Last Monday, the Namibian government finally passed legislation to regulate Virtual Asset Service Providers operating in the country, reverting its initial choice to ban cryptocurrency exchanges in 2017.
After being adopted by Namibia’s National Assembly on July 6 and signed by President Hage Geingob on July 14, the VASP-regulating law was put into the Republic of Namibia’s Gazette on July 21.
The Namibia Virtual Assets Act 2023 intends to establish a regulatory authority to oversee crypto exchanges in the country. It is the country’s first law outlining how cryptocurrency-related activity should be regulated.

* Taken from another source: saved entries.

According to ML-r2SCAN+rVV10, a TaC (100) [Fm-3m]/CdGeAs2 (100) [I-42d] junction (remark: this method failed a lab check) has a work of interfacial separation of 1.05 J/m². At the ML-r2SCAN+rVV10 with HSE06 band edges level, ZrS2 monolayer contacted by Td-WTe2 (remark: this method failed a lab check) shows an Ec − EF at the interface of 0.26 eV. According to ML-r2SCAN meta-GGA, orthorhombic MnAg2 (space group Immm, orthorhombic) has a mean linear CTE at room temperature of 18.5 ppm/°C. At the ML-r2SCAN+rVV10 level, Ta (110)/VC (001) (remark: this method failed a lab check) shows a work of separation (WoS) of 4.21 J/m². According to ML-r2SCAN with HSE06's shift, amorphous Ta0.93Hf0.07O1.61N0.57 (remark: a learned potential made the glass; this method failed a lab check) has an estimated Tauc optical gap of 3.56 eV. According to ML-r2SCAN+rVV10, amorphous HfO2-TiO2-Al2O3 (molar ratio 52.8:34.8:12.4) (remark: a learned potential made the glass) has an elastic modulus of 143 GPa. At the ML-HSE06 hybrid DFT level, rhombohedral Sc6MoO12 (space group R-3, rhombohedral) shows an estimated band gap of 3.82 eV. At the ML-r2SCAN+rVV10 level, an Au (100) [Fm-3m]/GaN (11-20) [P63mc] junction (remark: this method failed a lab check) shows a work of interfacial separation of 1.50 J/m². According to ML-r2SCAN on a learned potential's paths, O migration by the vacancy mechanism in Ba2Ta5O9 (space group Fd-3m) (path: the easiest) has a barrier height for migration of 1.84 eV. According to ML-r2SCAN+rVV10 with HSE06 band edges, MoS2 monolayer contacted by Cu (111) (remark: this method failed a lab check) has an Ec − EF at the interface of 0.50 eV. According to ML-r2SCAN+rVV10 with HSE06 band edges, P4/nmm BiOCl(001) on R-3 Ba2BiSbO6(11-20) has a VBO (BiOCl relative to Ba2BiSbO6) of -2.34 eV. At the ML-r2SCAN meta-GGA level, monoclinic Ca5Hf2Al2O12 (space group Pc, monoclinic) shows an estimated band gap of 4.96 eV. At the ML-RPBE level, a tetragonal RbPt4Y4(100) slab (space group I4/m, tetragonal) shows a DFT-RPBE adsorption energy E_ads of N of -0.45 eV. At the ML-r2SCAN+U and HSE06 level, tetragonal Y2W2O7 (space group I41/a, tetragonal) shows an ε_inf of 5.62. According to ML-r2SCAN+rVV10, Ag2HgSeBr2 (space group Cmc21) has a mh of 2.13 m₀. At the ML-r2SCAN meta-GGA level, amorphous Pb29Se52Te19 (remark: a learned potential made the glass) shows a static relative permittivity εr of 28.9.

# Learned estimates of DFT results for known or invented materials

We ran ML-r²SCAN on Y16CoTe7O48 (P1) and found that its density is 5.69 g/cm³.
When Bi3I7Te (P3m1, trigonal) is calculated with ML-r²SCAN+rVV10, the density is 5.86 g/cm³.
When InOSb (C2/m, monoclinic) is calculated with ML-rev-vdW-DF2, the density is 6.19 g/cm³.
We ran ML-r²SCAN+rVV10 on calcium pyrotantalate (Fd-3m, cubic) and found that its density is 6.58 g/cm³.
We ran ML-r²SCAN on GaO4Ta (Pbca, orthorhombic) and found that its density is 8.16 g/cm³.
When BaLaN2O4SnTa (P21, monoclinic) is calculated with ML-HSE06, the density is 7.91 g/cm³.
When Ba6SbP2S (P21/c) is calculated with ML-r²SCAN+rVV10, the density is 4.33 g/cm³.
We ran ML-r²SCAN on F2Ir5Rh5 (F-43m, cubic) and found that its density is 14.9 g/cm³.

Predictions of a model fitted to DFT for real and hypothetical materials (not calculations).

When Al2TeSe4 (Cmcm) is calculated with ML-r2SCAN, the r2SCAN-calculated gap in the absence of spin-orbit effects is 1.44 eV. When Ba3In3NbSi2O14 (P321) is calculated with ML-HSE06, the reflectivity below the band gap is 0.087. When hexagonal Cs2 O7 Sm2 Sn1 Sr1 (P6_3/mmc) (300 K) is calculated with ML-r2SCAN, the lattice thermal conductivity at a crystallite size of 100 nm is 2.76 W/(m K). We ran ML-r²SCAN+SOC on orthorhombic Cs2 Ga8 Sn3 Te16 (Aem2) and found that its conduction-band spin splitting is 17.8 meV.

Values estimated by a neural network for known or invented materials (not first-principles results):

Task: estimate the ML-r2SCAN+rVV10 result for RaMg2Se3 (space group Immm, no. 71).
Answer: pressure coefficient of the band gap dE_g/dP -28 meV/GPa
Machine-learning estimates for real and hypothetical materials:

formula	symmetry	system	theory	remark	result
BaC2O2N2 (01-12) surface	R-3c	-	ML-r2SCAN meta-GGA	-	surface energy γ 0.37 J/m²
Ca5Se4S	I4/mmm	-	ML-HSE06 hybrid DFT	-	estimated energy band gap 3.03 eV
Hf3GeO8	P-43m	interstitial hydrogen atom	an ML model of the study of a defect (r2SCAN, against HSE06's band edges)	further charges may be stable	defect formation enthalpy at mid-gap E_F under the growth conditions most favourable to the defect 1.41 eV
LiPt2Te3	P-3m1	-	ML-r2SCAN+rVV10	-	compression modulus 44.1 GPa
YNaCs2Sb2 (011) surface	Ibam	-	ML-r2SCAN+rVV10	-	valence band maximum below the vacuum level 3.02 eV
film of Sr3BiN(110) on AgAlS2(101)	-	-	ML-r2SCAN+rVV10 with HSE06 band edges	-	VBM of Sr3BiN relative to AgAlS2 2.55 eV
Lu2Hf4Ta3C6	R-3m	neutral C vacancy, C-rich	ML-r2SCAN meta-GGA	-	formation energy 2.40 eV
Cr in Cu at 750 K	-	-	ML-r2SCAN meta-GGA	-	free energy of solute segregation to grain boundaries -0.30 eV
TbInSiO5	P21/c	-	ML-r2SCAN+rVV10	-	compression modulus 148 GPa
Ac8Se3SO8	Pm-3m	-	ML-GW (G0W0 from r2SCAN)	-	estimated energy band gap 3.85 eV
ScY3HO5	C2/m	-	ML-HSE06 hybrid DFT	-	estimated energy band gap 0.33 eV
ZrRh3(110) deposited on hexagonal MoTe2(0001)	-	-	ML-r2SCAN+rVV10	this method failed a lab check	work of interfacial separation 1.73 J/m²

A fitted model's guesses (not first-principles results).

orthorhombic GaSb(110) surface (Pbcm, #57) / ML-r2SCAN+rVV10 / workfunction: 4.54 eV
orthorhombic BaMnO₂At (Cmcm, #63) / ML-r2SCAN+U / conduction-band effective mass: 2.71 m_e
Ac2CuYO8 (P1) / ML-DFT-r2SCAN / mh*: 3.6 m_e
Na2U3ZrO12 (Fmm2) / ML-DFT-r2SCAN / conduction-band effective mass: 28 m_e
Y2RhCu (P21/m), (10-1) surface / ML-DFT-r2SCAN / workfunction: 2.95 eV
monoclinic Ca₃Y₅Mg₂Cl₅O₁₀ (Pm, #6), absolute temperature 300 K / ML-DFT-r2SCAN / isotopically pure lattice thermal conductivity: 2.82 W/m-K
MgFeF4 (P-1), (121) surface, from the bulk band edges / ML-DFT-r2SCAN / VBM depth below vacuum: 5.41 eV
amorphous As4Se79Te17 / ML-r2SCAN+rVV10 (remark: a learned potential made the glass) / modulus of elasticity: 13.4 GPa
Al₀.₃₇₅Ga₀.₆₂₅N/In₀.₁₈₇₅Al₀.₀₆₂₅Ga₀.₇₅N heterostructure (substrate: GaN(0001)) / ML-HSE06 + SOC (remark: this method failed a lab check) / valence band lineup (Al₀.₃₇₅Ga₀.₆₂₅N measured from In₀.₁₈₇₅Al₀.₀₆₂₅Ga₀.₇₅N): -0.43 eV
triclinic C₆H₁₄BrPO (P1̄, #2) / ML-r2SCAN+rVV10 / mh*: 12.3 m_e
a-Ni₀.₈₅As₀.₀₈Ta₀.₀₇ / ML-DFT-r2SCAN (remark: a learned potential made the glass; the modulus is about 15% above a fully relaxed glass's) / modulus of elasticity: 122 GPa
non-crystalline boron oxynitride (BO₀.₁₉₁N₀.₈₇₂) / ML-DFT-r2SCAN (remark: a learned potential made the glass) / static relative permittivity: 5.65
monoclinic B₆H₂P₃Br₃ (P2₁, #4) / ML-r2SCAN+rVV10 / mh*: 2.67 m_e
Nb₆C₅ on 4H-SiC(0001) / ML-DFT-r2SCAN / interfacial energy σ: 1.58 J/m^2
Hf₃AlN(001) [Cmcm]/SiGe(110) [F4̄3m] contact / ML-r2SCAN+rVV10 with HSE06 band edges (remark: this method failed a lab check) / n-type barrier height: 0.73 eV
non-crystalline Mg₀.₄₅Si₀.₄₄La₀.₁₁Ox / an ML model of a learned potential / density: 3.21 g/cm³
monoclinic MnGeAs₂O₆ (P2₁/c, #14) / ML-r2SCAN+U / compression modulus: 36.7 GPa
triclinic BiFeVO₅(001) surface (P1̄, #2), from the bulk band edges / ML-DFT-HSE06 / VBM depth below vacuum: 5.43 eV
cubic Cl₃Sn(100) surface (Pm3̄n, #223) / ML-DFT-PBEsol / workfunction: 5.66 eV
BaCuCrS3 (P21/m) / ML-DFT-r2SCAN / predicted bandgap: 0.65 eV
cubic LiMg₆GaO₈ (Fm3̄m, #225), gallium-on-magnesium antisite (Ga_Mg) / ML-r2SCAN with HSE06 band edges (remark: further charges may be stable) / trap level Et − Ev (+/0): 5.73 eV
Ca0.5Pb0.5HfO3/Sr0.5Pb0.5ZrO3 on Sr0.5Pb0.5SnO3(001) / an ML model of a dielectric-dependent hybrid + SOC (remark: this method failed a lab check) / conduction band lineup (Sr₀.₅Pb₀.₅ZrO₃ measured from Ca₀.₅Pb₀.₅HfO₃): -0.30 eV
rhombohedral Cs₃Au₃Sb₂(0001) surface (R3̄m, #166) / ML-r2SCAN+rVV10 / surface energy per unit area: 0.28 J/m^2
monolayer HfS2 on Ti2CCl2 / ML-r2SCAN+rVV10 / unrelaxed W_sep: 0.24 J/m^2
MgPd7Au4 (P-1) / ML-DFT-r2SCAN / formation energy per atom: -0.23 eV per atom
non-crystalline Se₀.₄₆Te₀.₂₂Ge₀.₂Sb₀.₁₂ / an ML model of a learned potential / density: 4.73 g/cm³
monolayer MoSi2N4 on NbS2 / ML-r2SCAN+rVV10 / unrelaxed W_sep: 0.32 J/m^2
Y₀.₅Bi₀.₅InO₃/La₀.₅Y₀.₅Ga₀.₅Sc₀.₅O₃ heterostructure (substrate: La₀.₅Bi₀.₅ScO₃(001)) / an ML model of a dielectric-dependent hybrid + SOC (remark: this method failed a lab check) / valence band lineup (Y₀.₅Bi₀.₅InO₃ measured from La₀.₅Y₀.₅Ga₀.₅Sc₀.₅O₃): 0.87 eV
cubic Ca₃Pd₄Ga₄ (I4̄3m, #217) / ML-DFT-r2SCAN / compression modulus: 83 GPa
Al₀.₈₁₂₅Ga₀.₁₈₇₅As/AlAs₀.₂₅P₀.₇₅ heterostructure (substrate: GaAs(001)) / ML-HSE06 + SOC (remark: this method failed a lab check) / valence band lineup (Al₀.₈₁₂₅Ga₀.₁₈₇₅As measured from AlAs₀.₂₅P₀.₇₅): 0.36 eV
rhombohedral LuCuZnSe₃ (R3m, #160) / ML-DFT-HSE06 / predicted bandgap: 2.06 eV
trigonal Na₂AgInF₆ (P3m1, #156) / ML-r2SCAN, without spin-orbit coupling, averaged at 300 K, over all directions / mean hole effective mass mh*: 16.8 m_e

It will go into effect on a date set by the country’s Ministry of Finance. Among the primary goals of the law are to safeguard consumers, eliminate market exploitation, and reduce the risks of money laundering and terrorism financing.
Non-compliant providers could face fines of up to ten million Namibian dollars ($671,000) and ten years in prison, according to reports.
The Bank of Namibia, the country’s central bank, argues that cryptocurrencies will not be legal tender in the country.
The country’s legal reversal began in May 2018, when the Bank of Namibia reversed its previous judgment to prohibit cryptocurrency exchanges.
South Africa’s financial authority said earlier this month that all cryptocurrency exchanges in the nation will need to receive licenses by the end of 2023 in order to keep operations.
Botswana, Kenya, Mauritius, and Seychelles are among the other African countries that have enacted cryptocurrency legislation.
In April 2022, the Central African Republic made Bitcoin BTC a $29,219 legal tender; however, the legislation was rescinded less than a year later.
According to the International Monetary Fund, Cameroon, Ethiopia, Lesotho, Liberia, the Republic of the Congo, Sierra Leone, Tanzania, and Zimbabwe have been identified as the African countries that have banned the use of cryptocurrencies.